**Exercise brief:**
Only one stretch of the data below should be repeated: the lines from the line containing "strain along [110]" through the line containing "on the lattice", inclusive, exactly as they are.

**Records for processing:**
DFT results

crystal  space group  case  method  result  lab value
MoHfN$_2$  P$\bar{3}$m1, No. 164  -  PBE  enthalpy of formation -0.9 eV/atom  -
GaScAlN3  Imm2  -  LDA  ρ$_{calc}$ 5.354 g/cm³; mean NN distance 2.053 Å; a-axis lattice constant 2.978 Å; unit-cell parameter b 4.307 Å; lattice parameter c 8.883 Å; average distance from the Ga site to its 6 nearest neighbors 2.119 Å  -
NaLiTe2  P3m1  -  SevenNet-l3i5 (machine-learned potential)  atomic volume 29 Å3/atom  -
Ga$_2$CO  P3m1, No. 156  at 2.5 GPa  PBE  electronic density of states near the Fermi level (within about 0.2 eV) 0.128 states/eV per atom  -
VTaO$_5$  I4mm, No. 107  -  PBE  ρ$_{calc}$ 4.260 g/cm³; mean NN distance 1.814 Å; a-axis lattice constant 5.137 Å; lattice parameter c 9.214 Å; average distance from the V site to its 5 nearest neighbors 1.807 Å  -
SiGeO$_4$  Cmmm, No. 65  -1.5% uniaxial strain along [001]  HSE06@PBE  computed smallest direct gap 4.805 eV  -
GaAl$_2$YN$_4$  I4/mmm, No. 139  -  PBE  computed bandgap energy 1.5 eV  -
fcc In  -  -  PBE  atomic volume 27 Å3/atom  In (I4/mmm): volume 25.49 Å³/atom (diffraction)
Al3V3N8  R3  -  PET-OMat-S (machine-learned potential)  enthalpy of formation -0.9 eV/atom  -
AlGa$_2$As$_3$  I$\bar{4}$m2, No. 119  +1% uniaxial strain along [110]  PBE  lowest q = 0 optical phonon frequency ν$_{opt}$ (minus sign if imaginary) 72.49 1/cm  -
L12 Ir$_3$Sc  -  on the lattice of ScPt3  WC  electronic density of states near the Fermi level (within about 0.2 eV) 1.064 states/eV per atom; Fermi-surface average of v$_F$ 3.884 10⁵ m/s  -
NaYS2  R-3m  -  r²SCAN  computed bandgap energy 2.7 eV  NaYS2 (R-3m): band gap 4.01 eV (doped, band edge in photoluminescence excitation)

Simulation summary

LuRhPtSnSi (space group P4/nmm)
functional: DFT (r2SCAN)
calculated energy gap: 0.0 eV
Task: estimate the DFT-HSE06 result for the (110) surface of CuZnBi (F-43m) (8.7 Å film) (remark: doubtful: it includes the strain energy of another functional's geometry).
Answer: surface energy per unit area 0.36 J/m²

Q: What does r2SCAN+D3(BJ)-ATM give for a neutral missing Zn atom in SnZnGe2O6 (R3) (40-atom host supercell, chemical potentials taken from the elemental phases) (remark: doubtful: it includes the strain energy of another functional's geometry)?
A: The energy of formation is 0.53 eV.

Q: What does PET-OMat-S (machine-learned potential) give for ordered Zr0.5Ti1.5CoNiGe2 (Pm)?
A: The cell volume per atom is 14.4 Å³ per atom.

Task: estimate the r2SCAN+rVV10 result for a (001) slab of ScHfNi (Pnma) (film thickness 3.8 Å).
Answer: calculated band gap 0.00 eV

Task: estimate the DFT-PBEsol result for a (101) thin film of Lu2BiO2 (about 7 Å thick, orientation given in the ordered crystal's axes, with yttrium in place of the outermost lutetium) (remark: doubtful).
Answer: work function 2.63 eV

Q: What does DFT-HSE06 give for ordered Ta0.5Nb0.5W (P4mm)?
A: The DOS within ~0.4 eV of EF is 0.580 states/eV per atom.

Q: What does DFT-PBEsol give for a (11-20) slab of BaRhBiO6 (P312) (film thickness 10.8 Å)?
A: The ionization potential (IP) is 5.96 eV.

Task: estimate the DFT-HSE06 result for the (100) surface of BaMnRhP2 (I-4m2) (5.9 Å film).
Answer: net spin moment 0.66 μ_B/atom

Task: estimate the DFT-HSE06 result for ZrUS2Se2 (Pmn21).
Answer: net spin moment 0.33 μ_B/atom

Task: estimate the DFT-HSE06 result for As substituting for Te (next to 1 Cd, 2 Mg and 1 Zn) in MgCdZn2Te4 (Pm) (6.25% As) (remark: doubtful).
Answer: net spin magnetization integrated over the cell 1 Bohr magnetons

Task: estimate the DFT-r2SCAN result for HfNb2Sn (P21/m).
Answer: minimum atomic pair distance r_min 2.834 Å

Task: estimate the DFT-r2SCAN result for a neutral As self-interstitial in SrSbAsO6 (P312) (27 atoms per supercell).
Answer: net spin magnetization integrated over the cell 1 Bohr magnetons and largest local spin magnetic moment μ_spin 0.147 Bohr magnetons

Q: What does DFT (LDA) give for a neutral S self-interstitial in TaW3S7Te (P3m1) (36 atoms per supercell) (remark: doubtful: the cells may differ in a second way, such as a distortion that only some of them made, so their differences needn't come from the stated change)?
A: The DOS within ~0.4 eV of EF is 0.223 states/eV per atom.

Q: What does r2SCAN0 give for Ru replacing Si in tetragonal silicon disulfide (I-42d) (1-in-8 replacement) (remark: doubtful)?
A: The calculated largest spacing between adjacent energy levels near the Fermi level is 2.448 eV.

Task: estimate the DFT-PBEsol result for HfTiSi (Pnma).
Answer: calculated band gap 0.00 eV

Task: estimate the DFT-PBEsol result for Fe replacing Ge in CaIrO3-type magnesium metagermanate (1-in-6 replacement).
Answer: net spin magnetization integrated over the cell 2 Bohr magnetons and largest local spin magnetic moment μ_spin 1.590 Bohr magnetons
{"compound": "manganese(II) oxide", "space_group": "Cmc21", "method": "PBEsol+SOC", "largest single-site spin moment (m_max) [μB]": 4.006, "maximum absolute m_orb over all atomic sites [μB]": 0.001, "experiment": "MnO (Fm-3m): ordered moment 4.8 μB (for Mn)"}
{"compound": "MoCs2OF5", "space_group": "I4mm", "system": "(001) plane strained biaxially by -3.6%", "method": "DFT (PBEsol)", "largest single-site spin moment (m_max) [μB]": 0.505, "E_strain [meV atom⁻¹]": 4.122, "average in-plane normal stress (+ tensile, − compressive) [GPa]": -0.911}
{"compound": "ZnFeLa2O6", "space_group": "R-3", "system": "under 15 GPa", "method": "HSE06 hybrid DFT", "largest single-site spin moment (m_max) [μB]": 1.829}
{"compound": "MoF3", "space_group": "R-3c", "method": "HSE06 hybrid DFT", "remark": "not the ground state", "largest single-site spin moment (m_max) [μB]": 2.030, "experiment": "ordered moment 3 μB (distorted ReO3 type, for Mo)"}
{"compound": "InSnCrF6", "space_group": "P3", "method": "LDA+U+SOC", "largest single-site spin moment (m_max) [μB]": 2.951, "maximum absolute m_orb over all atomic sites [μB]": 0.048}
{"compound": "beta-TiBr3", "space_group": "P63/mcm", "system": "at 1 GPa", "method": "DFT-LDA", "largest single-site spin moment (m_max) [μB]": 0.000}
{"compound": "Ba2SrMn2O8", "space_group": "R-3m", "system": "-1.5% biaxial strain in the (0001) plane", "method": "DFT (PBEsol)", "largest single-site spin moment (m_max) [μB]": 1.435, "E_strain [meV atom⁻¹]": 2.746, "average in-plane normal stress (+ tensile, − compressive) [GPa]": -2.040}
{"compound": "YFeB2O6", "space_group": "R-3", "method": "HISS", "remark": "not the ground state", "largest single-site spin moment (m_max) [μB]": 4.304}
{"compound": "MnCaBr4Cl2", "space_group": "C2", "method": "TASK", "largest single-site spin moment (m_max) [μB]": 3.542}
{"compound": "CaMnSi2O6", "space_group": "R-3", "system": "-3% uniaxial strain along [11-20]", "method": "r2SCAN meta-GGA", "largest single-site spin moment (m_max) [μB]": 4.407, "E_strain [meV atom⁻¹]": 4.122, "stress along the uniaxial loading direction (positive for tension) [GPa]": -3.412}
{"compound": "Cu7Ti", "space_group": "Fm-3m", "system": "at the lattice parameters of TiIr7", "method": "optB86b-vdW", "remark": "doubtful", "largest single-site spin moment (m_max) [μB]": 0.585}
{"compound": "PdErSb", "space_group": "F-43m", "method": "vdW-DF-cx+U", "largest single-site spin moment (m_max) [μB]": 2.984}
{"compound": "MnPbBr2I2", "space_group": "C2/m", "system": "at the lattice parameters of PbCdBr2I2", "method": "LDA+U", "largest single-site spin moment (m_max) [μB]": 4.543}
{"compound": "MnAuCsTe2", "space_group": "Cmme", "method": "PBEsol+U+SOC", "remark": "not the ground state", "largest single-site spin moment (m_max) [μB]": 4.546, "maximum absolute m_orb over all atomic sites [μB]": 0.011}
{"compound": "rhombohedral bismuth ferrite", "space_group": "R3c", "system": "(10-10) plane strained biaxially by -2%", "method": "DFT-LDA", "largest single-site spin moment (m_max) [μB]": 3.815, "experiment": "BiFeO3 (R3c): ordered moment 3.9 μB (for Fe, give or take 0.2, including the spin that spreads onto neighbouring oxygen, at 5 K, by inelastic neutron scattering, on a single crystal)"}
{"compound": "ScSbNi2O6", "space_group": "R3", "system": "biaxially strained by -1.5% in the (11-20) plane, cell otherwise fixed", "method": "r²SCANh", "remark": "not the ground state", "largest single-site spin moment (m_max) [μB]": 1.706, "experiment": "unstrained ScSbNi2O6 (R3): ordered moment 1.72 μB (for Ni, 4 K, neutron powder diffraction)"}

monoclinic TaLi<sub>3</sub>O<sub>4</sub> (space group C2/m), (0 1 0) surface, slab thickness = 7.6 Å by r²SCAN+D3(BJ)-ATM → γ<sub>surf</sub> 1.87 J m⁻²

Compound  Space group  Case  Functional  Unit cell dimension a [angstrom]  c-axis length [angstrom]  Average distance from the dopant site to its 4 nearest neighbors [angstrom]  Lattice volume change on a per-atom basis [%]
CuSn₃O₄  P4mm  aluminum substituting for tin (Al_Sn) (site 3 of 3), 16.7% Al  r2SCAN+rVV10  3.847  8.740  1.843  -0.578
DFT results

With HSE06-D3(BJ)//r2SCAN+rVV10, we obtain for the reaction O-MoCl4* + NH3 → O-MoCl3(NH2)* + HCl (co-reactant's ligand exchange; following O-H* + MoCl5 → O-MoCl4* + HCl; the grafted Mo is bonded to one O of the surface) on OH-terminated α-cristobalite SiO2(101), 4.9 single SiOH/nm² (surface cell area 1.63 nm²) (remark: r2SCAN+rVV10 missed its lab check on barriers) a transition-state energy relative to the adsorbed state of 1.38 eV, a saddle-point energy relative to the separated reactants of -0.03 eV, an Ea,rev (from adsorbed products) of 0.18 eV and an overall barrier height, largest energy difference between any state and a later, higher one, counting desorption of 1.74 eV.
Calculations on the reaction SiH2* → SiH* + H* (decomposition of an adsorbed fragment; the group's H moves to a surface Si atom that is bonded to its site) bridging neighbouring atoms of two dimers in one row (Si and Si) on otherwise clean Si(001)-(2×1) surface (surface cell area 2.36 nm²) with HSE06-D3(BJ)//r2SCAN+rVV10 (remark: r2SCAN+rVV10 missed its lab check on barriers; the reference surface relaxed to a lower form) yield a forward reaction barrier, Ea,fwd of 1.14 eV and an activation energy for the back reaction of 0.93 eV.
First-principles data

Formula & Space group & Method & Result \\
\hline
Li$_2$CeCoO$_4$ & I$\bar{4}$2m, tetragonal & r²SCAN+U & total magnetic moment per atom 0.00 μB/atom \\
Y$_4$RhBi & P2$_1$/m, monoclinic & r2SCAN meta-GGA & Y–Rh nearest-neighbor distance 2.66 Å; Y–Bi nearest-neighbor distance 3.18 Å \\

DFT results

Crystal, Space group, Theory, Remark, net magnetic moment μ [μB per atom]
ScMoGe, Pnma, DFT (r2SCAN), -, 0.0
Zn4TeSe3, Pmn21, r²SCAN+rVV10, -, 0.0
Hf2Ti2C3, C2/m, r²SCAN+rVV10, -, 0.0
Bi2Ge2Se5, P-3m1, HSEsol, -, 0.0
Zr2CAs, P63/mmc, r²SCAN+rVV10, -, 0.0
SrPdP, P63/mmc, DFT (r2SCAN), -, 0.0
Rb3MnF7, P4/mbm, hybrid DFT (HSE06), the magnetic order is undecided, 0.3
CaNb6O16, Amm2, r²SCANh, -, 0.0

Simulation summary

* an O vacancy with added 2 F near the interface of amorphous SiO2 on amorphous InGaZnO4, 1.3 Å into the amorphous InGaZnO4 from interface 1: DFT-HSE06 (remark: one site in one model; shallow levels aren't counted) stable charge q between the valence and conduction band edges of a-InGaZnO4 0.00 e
...
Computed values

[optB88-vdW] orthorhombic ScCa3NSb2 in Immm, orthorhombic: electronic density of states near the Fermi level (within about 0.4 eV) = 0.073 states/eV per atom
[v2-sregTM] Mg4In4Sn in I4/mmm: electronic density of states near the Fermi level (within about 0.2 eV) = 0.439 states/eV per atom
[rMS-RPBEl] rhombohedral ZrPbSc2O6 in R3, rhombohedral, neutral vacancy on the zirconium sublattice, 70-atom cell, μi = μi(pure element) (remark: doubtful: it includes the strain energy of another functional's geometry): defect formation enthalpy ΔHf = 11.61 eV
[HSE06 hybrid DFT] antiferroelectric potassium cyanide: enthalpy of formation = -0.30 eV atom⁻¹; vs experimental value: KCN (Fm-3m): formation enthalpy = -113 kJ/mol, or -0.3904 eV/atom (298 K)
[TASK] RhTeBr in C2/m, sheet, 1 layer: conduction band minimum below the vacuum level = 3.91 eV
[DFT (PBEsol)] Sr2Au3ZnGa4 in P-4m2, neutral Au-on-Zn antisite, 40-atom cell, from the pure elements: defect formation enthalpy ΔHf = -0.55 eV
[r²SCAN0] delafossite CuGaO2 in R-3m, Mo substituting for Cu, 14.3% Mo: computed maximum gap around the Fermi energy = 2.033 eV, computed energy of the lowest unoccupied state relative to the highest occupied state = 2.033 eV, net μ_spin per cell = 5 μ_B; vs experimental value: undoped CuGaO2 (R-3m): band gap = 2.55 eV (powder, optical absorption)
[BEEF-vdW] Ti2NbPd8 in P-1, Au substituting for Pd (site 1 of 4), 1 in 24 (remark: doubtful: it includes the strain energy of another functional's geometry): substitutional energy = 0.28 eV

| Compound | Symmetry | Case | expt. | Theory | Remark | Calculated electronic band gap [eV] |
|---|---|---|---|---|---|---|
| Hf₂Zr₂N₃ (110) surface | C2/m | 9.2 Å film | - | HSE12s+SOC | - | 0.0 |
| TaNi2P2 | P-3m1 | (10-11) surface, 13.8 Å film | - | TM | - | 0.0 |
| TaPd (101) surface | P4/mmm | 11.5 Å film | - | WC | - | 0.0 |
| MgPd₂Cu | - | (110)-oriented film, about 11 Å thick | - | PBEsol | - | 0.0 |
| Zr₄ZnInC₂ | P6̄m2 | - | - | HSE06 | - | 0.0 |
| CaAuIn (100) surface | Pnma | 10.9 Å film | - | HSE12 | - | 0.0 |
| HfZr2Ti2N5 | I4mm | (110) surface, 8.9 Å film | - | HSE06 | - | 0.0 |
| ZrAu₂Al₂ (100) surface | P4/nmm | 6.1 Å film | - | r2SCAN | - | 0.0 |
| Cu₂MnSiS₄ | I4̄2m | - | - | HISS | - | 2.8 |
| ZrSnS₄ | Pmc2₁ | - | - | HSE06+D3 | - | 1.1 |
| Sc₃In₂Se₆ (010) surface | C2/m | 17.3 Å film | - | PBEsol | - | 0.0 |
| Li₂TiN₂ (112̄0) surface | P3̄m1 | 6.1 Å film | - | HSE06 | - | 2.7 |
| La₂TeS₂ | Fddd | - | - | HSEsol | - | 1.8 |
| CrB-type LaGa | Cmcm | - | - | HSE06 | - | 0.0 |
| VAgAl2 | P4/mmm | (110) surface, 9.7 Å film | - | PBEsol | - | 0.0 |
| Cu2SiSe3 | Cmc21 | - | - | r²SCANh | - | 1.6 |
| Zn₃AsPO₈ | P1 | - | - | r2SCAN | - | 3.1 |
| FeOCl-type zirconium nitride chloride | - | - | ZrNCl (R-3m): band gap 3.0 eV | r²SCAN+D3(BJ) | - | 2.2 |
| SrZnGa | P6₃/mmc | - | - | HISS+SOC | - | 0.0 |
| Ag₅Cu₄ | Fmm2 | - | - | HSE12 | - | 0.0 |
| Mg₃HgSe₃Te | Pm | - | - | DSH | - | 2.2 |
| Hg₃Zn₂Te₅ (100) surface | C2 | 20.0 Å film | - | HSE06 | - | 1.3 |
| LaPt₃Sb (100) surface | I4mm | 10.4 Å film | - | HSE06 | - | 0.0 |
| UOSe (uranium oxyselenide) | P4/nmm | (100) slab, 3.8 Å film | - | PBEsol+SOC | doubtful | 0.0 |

**Result for this exercise:**
AlGa$_2$As$_3$  I$\bar{4}$m2, No. 119  +1% uniaxial strain along [110]  PBE  lowest q = 0 optical phonon frequency ν$_{opt}$ (minus sign if imaginary) 72.49 1/cm  -
L12 Ir$_3$Sc  -  on the lattice of ScPt3  WC  electronic density of states near the Fermi level (within about 0.2 eV) 1.064 states/eV per atom; Fermi-surface average of v$_F$ 3.884 10⁵ m/s  -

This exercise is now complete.